Congressman G.K. Butterfield will be the next leader of the Congressional Black Caucus. Butterfield — who represents much of the eastern part of the state — was unanimously elected on Wednesday. Just after winning that leadership post, Butterfield sat down with Washington bureau reporter Geoff Bennett.

WASHINGTON—Beginning in January, Democratic Rep. G.K. Butterfield, who represents North Carolina’s first district, will lead the 45-member Congressional Black Caucus, also known as the CBC.

The group was established in 1971 to address the policy concerns of a growing number of African-Americans in Congress.

“It’s one of the highest honors of my lifetime to be elected unanimously as the chairman of the Congressional Black Caucus for the 114th Congress, and I take this work very seriously,” said Butterfield.

Even though an African-American now occupies the Oval Office, Butterfield said the CBC is as relevant as ever.

“It’s the role of the Congressional Black Caucus legislatively to fight every day to protect those in our communities – not just Africa- Americans – but those who have been left out of the American dream and this new economy,” he said.

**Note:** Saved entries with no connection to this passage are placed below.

Computed values

r2SCAN-D4//ωB97X-D3(BJ) run on dissociative ionization of gas-phase AlHCl by electron impact to give AlCl⁺ + H + 2e⁻ (remark: not checked against measurements) finished: thermodynamic threshold energy at 0 K = 10.72 eV
PBEsol run on layered hexagonal (held flat) GaN with Y on 16.7% of the cation sites, clamped to the wurtzite phase's (0001) plane at -1% biaxial strain, one quasi-random Ga40Y8N48 cell (remark: not checked against measurements) finished: total energy relative to the wurtzite-structure film = 463.5 meV per formula unit
PBEsol run on interfacial Sn at coincident Mo(001)/TiN(001), one solute atom per 0.79 nm², matched at 8:9 surface cells, rotated by 45°, TiN strained by -0.7% and -0.7% (remark: the same calculation in r2SCAN missed its lab check; an idealized interface, with no sites tried inside the TiN) finished: Rice-Wang change in work of separation per solute atom, solute on the Mo fracture surface (negative if embrittling) = -1.62 eV
HISS run on α-quartz SiO2, Pt_i, net spin 0 μB at charge 0 and 1 μB at charge -1 (remark: one charge is never the lowest (negative U); this method missed its lab check) finished: charge-state transition level (0/-1) referenced to the VBM = 7.28 eV, charge-state transition level (0/-1) under the CBM = 1.70 eV
r2SCAN + T-matrix and Boltzmann transport run on ZnInGaO4 [R3m], Be_Zn, ordered model, neutral, averaged over directions (remark: this method missed its lab check; the real, disordered material conducts heat much less well) finished: κph (T = 300 K, n_def = 1 × 10¹⁷ cm⁻³) = 24.8 W/(m·K), kL (300 K, defect conc. 1e18 cm⁻³) = 24.7 W/(m·K), lattice heat conductivity for 1 × 10¹⁹ defects per cubic centimeter at 300 K = 24.4 W/(m·K), lattice heat conductivity for 1 × 10²⁰ defects per cubic centimetre at 300 K = 22.3 W/(m·K), phonon thermal conductivity at 300 K and a defect density of 1 × 10²¹ cm⁻³ = 15.1 W/(m·K)
HSE06 run on beta-Si3N4 [P6_3/m], Mg_Si, charge -1, spin 1/2, about Cs symmetry, nucleus: N with 2 Si at 1.74 Å and 1 Mg at 2.01 Å, with the most spin finished: ¹⁴N HFC principal value Aii (lowest in magnitude) = -12.2 MHz, ¹⁴N HFC principal value Aii (second largest in magnitude) = -12.4 MHz, ¹⁴N hyperfine A-tensor eigenvalue with the largest absolute value = 95.4 MHz, core spin-polarisation contribution to the ¹⁴N Fermi contact term = -35.3 MHz
r2SCAN+rVV10 run on Ag_6 cluster on α-Al2O3(0001) hydroxylated with 15.3 bridging OH per nm², lowest flat-lying form (remark: the flat form isn't level) finished: shortest Ag-Ag internuclear distance in the cluster = 2.67 angstrom, nearest-neighbour distance to surface O = 2.32 angstrom, Q_Bader of the cluster = 0.05 e, net spin magnetisation of the cluster by Hirshfeld partitioning = 0.0 Bohr magnetons, E_adh, frozen free-cluster reference (positive = bound) = 2.10 eV
transition-state theory on PBEsol run on one adsorbed F atom on the bare (10-10) surface of GaN (remark: the same calculation in r2SCAN+rVV10 missed its lab check on barriers; the prefactor is assumed, and may be tenfold off) finished: Γ_hop per path in the easiest direction at 25 °C = 1.5e+06 s⁻¹, Γ_hop per path in the easiest direction at 100 °C = 3.9e+07 s⁻¹, Γ_hop per path in the easiest direction at 250 °C = 1.8e+09 s⁻¹, Γ_hop per path in the easiest direction at 400 °C = 1.6e+10 s⁻¹
r2SCAN+rVV10//rev-vdW-DF2 run on atomic I adsorbed on Ru(0001) precovered with 5.9 I per nm², 1.02 nm² cell (remark: the same calculation in rev-vdW-DF2 missed its lab check on clean surfaces) finished: energy of adsorption (negative = exothermic) = -2.74 eV, shift in adsorption energy vs. the clean surface (positive if weaker) = 1.16 eV
PBEsol run on TiO2/SnO2 superlattice (anatase structure, (001) orientation), 3 and 1 cation planes in turn, stress-free (remark: not checked against measurements) finished: energy relative to 0.75 anatase TiO2 + 0.25 rutile SnO2 = 117.4 meV per formula unit
r2SCAN + Boltzmann transport with a constant mean free path run on ReCoB [Pnma], r2SCAN structure, axes b < a < c (remark: not checked against measurements) finished: three-axis-averaged transverse orbital Δρ/ρ(0) at Bℓ = 100 T nm (ℓ the mean free path) = 1.6 %, three-axis-averaged transverse orbital Δρ/ρ(0) at Bℓ = 1000 T nm (ℓ the mean free path) = 45 %, orbital Δρ/ρ (B ∥ I, three-axis average, Bℓ = 100 T nm) = 0.67 %, orbital Δρ/ρ (B ∥ I, three-axis average, Bℓ = 1000 T nm) = 11 %
r2SCAN+rVV10 run on scandium-doped Hf0.5Zr0.5O2, monoclinic P21/c polymorph, 12.5% cation-site substitution, 3.12% of O sites vacant as compensation, clamped to the polar phase's (001) plane at 0% biaxial strain, in its own lowest orientation, one quasi-random Hf14Zr14Sc4O62 cell finished: mean Bader net atomic charge on scandium = 2.11 e, mean Bader net atomic charge on hafnium = 2.71 e, mean Bader net atomic charge on zirconium = 2.67 e, mean Bader net atomic charge on oxygen = -1.35 e
transition-state theory on optB88-vdW//r2SCAN+rVV10 run on bare Cu(111), (cyclopentadienyl)tris(dimethylamido)hafnium adsorbed on a full inhibitor layer of methanethiol (bound by MeSH → CH3S* + ½ H2; 6.1 per nm²), 1.48 nm² cell, gas at 10 Pa (remark: not checked against measurements; with estimated vibrations) finished: log₁₀ of the equilibrium fractional surface coverage of the undissociated molecule at 250 °C, reactions excluded = -7.2
scalar-relativistic MP2 run on Te–Pb pair (neutral atoms, isolated), lowest electronic state found, relative to the separate atoms (remark: not checked against measurements; lacks spin-orbit coupling, which matters here) finished: interaction potential at an internuclear distance of 2 Å = 1.543 eV, interaction potential at an internuclear distance of 2.2 Å = -2.217 eV, interaction potential at an internuclear distance of 2.4 Å = -3.683 eV
ωB97X-D3(BJ) run on gaseous GeMe(OH)3, name: trihydroxy(methyl)germane finished: zero-point energy = 2.131 eV
HSE06 run on Si2N2O [Cmc21], vacancy of O next to a vacancy of O, charge -1, spin 1/2, about Cs symmetry, nucleus: Si with 1 O at 1.64 Å and 3 N at 1.72 to 1.74 Å, 3.07 Å from the atom with the most spin, mean of 2 alike (remark: the isotropic part lacks core polarization) finished: ²⁹Si Fermi contact term = -15.5 MHz, anisotropic part b of the silicon-29 hyperfine interaction (where A∥ = a + 2b) = -0.66 MHz
r2SCAN+rVV10//rev-vdW-DF2 run on CrB-type HfAl finished: ΔHf = -0.46 eV atom⁻¹; vs lab value: formation enthalpy = -0.4135 eV/atom (direct synthesis calorimetry)
LAK on r2SCAN geometries run on a-InGaO (In:Ga = 1:1), Ga atom (neighbours O at 1.83, 1.84 and 1.88 Å; H at 1.58 Å; nearest metal Ga at 2.97 Å; 1.58 Å from the defect) at an O vacancy holding one H (charge 0; as H on metal; the missing O was bonded to 2 In and 1 Ga; nearest metals Ga at 1.8 Å, In at 2.3 Å, In at 2.6 Å, In at 3.7 Å and In at 3.7 Å) (remark: a learned potential made the glass; it may ionize in a larger cell; this form is never the stable one in HSE06) finished: s-like net spin within the atom's PAW radius = 0.011 electrons, p-projected spin density integrated over the atomic PAW sphere = 0.013 electrons, d contribution to the atomic spin moment inside the PAW sphere = 0.001 electrons
scalar-relativistic r2SCAN run on Zr–Ag pair (neutral atoms, isolated), lowest electronic state found, relative to the separate atoms (remark: not checked against measurements; r2SCAN's free Zr atom has a configuration that isn't the lowest in CCSD(T)) finished: interaction potential at an internuclear distance of 1.1 Å = 127.0 eV, interaction potential at an internuclear distance of 1.2 Å = 81.36 eV, interaction potential at an internuclear distance of 1.3 Å = 52.66 eV, interaction potential at an internuclear distance of 1.4 Å = 34.10 eV, interaction potential at an internuclear distance of 1.5 Å = 22.06 eV, interaction potential at an internuclear distance of 1.6 Å = 14.15 eV
r2SCAN+rVV10 run on InSb, O_Sb (remark: this charge state isn't settled) finished: Bader charge on O for defect charge state q = +1 = -1.24 e
a collision-limit estimate on PBE0-D3(BJ) run on gas-phase reaction Pt(PF3)2 → Pt(PF3) + PF3 (remark: not checked against measurements) finished: maximum possible log10 k∞ at 200 °C, k∞ in s⁻¹ = -2.9, maximum possible log10 k∞ at 300 °C, k∞ in s⁻¹ = 0.7, maximum possible log10 k∞ at 400 °C, k∞ in s⁻¹ = 3.2
BEEF-vdW + harmonic transition-state theory on rescaled rev-vdW-DF2 geometries and vibrations run on outdiffusion of carbon at the NiSi2(111) surface with Si termination, 2.0 C atoms/nm², from its most stable site up to 2.58 Å deep to that on the surface (remark: not checked against measurements) finished: lg(k/s⁻¹) at 200 °C = 9.3, lg(k/s⁻¹) at 300 °C = 9.9, lg(k/s⁻¹) at 400 °C = 10.4
ωB97M-V/SMD//B3LYP-D4 run on first transition state in the aqueous cleavage of the Si-C bond of Si(OH)3-CH2SiH3 (a cluster model of SiC or SiCO) by acid hydrolysis with H3O⁺, 1 further explicit water, etchant at 1 mol/L, dissociative path; at this point: H transfer finished: Wiberg bond index of the Si–C bond to the leaving group = 0.56, IAO-derived charge of the silicon center = 1.92 e, IAO charge q(C) of the leaving atom = -1.15 e
r2SCAN+rVV10 run on AlN(10-10) with 1 ML NH2 atop surface Al and 1 ML H atop surface N (one per site), band of the rock of CH3 bonded to N (mixed with the rock of CH3 bonded to C; the highest in wavenumber of 3 such; 3 modes per cell) at the reacting site after the step N-H* + Hf(NEtMe)4 → N-Hf(NEtMe)3* + HNEtMe, 0.9 nm² cell (remark: noisy force constants; the product may have lower forms) finished: contribution of the assigned motion to the band = 36 %
r2SCAN run on Os [P6_3/mmc], freestanding (11-20) thin film (t = 1.78 nm), 13 atomic layers (remark: this method missed its lab check on elements' work functions; the relaxation wasn't fully converged; magnetic here, unlike the bulk, perhaps spuriously) finished: workfunction ϕ = 4.71 eV
optB88-vdW//rev-vdW-DF2 run on adlayer of atomic Si on Si-terminated IrSi(011) (axes b < a < c), 1.57 nm² cell (remark: not checked against measurements; lies above a mixture of thinner and denser layers in rev-vdW-DF2) finished: mean reaction energy per adsorbate for forming the adlayer from SiH4(g) and H2(g), at 5.1 nm⁻² = -0.43 eV
ωB97X-D3(BJ) run on transition state of the gas-phase protolysis Rh(acac)3 + HI → Rh(acac)2I + Hacac, singlet path; Hacac: acetylacetone (enol), acac: acetylacetonate finished: d(Rh–O) of the breaking bond = 2.08 angstrom, MBO of the breaking Rh–O bond = 0.53, d(H–I) of the breaking bond = 2.22 angstrom, MBO of the breaking H–I bond = 0.25, bond-forming Rh···I distance = 3.46 angstrom, Rh–I Mayer bond order (forming bond) = 0.29
scalar-relativistic CCSD(T) run on Cr–Rh pair (neutral atoms, isolated), lowest electronic state found, relative to the separate atoms (remark: not checked against measurements) finished: interaction potential at an internuclear distance of 0.7 Å = 537.9 eV, interaction potential at an internuclear distance of 0.8 Å = 302.8 eV, interaction potential at an internuclear distance of 0.9 Å = 176.9 eV, interaction potential at an internuclear distance of 1 Å = 105.2 eV, interaction potential at an internuclear distance of 1.1 Å = 62.26 eV, interaction potential at an internuclear distance of 1.2 Å = 35.91 eV
B2GP-PLYP-D3(BJ)//ωB97X-D3(BJ) run on gas-phase dissociative ionization e⁻ + CF3CHFCF3 → i-C3F7 + H⁺ + 2 e⁻, parent molecule: 1,1,1,2,3,3,3-heptafluoropropane (remark: this method's mean absolute error is over its lab check's limit) finished: thermodynamic threshold energy at 0 K = 17.84 eV
r2SCAN+rVV10//rev-vdW-DF2 run on reaction Mo(CH3C(CH2)(CH3)N)((CH3)3CN)(N(CH3)2)2* → Mo((CH3)3CN)(N(CH3)2)2* + CH3C(CH2)(CH3)N* on Mo(111) (remark: the same calculation in rev-vdW-DF2 missed its lab check; further bonds break past the saddle) finished: barrier height from the adsorbed reactant to the transition state = 0.28 eV
rev-vdW-DF2 run on F-precovered Ir(111) (13.6 F per nm²) with adsorbed SiH3SiH2, 1.03 nm² cell finished: net QTAIM charge on the adsorbate = 1.04 e, ΔΦ (after minus before adsorption) = -1.25 eV, ω_max of the adsorbate (harmonic) = 2215 cm⁻¹
r2SCAN+SOC + Boltzmann transport with a constant mean free path run on LiLaGe2 [Pnma], r2SCAN structure, axes b < a < c (remark: the same calculation in r2SCAN missed its lab check; so anisotropic that a polycrystal's value can lie far from the mean) finished: initial slope dρ_H/dB of the ordinary Hall resistivity for B ∥ a at 295 K (negative if electron-like) = 0.944 ×10⁻¹⁰ m³/C, ordinary Hall effect (OHE) coefficient in a weak b-axis magnetic field at 295 K (negative for electrons) = -9.49 ×10⁻¹⁰ m³/C, 295 K low-field ordinary Hall coefficient (B along c, electrons negative, holes positive) = 1.49 ×10⁻¹⁰ m³/C, ordinary Hall coefficient R0 in the weak-field limit at 295 K, averaged over directions (negative for electron-like carriers) = -2.35 ×10⁻¹⁰ m³/C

He said his chief task is to maintain the group’s reputation as the “conscience of the Congress,” while tackling issues such as unemployment, income inequality and access to quality education.

“The Republican party has taken control of the legislative branch of government and so our responsibility has increased,” said Butterfield. “We’ve got to get in there and fight.”

While the CBC is non-partisan, it’s dominated by Democrats. Butterfield said he welcomes black Republicans into the fold.

“What we would ask of them is that they embrace – if not totally – at least the core principles of the Congressional Black Caucus.”

And Butterfield, who recently celebrated his 10th year in Congress, said his new leadership position will give him a “louder voice” in representing the first district.

“The first district of North Carolina has a high incidence of unemployment,” he said. “We still have a great disparity in healthcare and access to healthcare. And so, while I lead these 45 men and women for the next two years in national issues, I’ve got to continue to focus on and be a part of solutions in the first congressional district. And so my work has been multiplied. But I’m up for the challenge, and I’m up for the job I’ve been assigned.”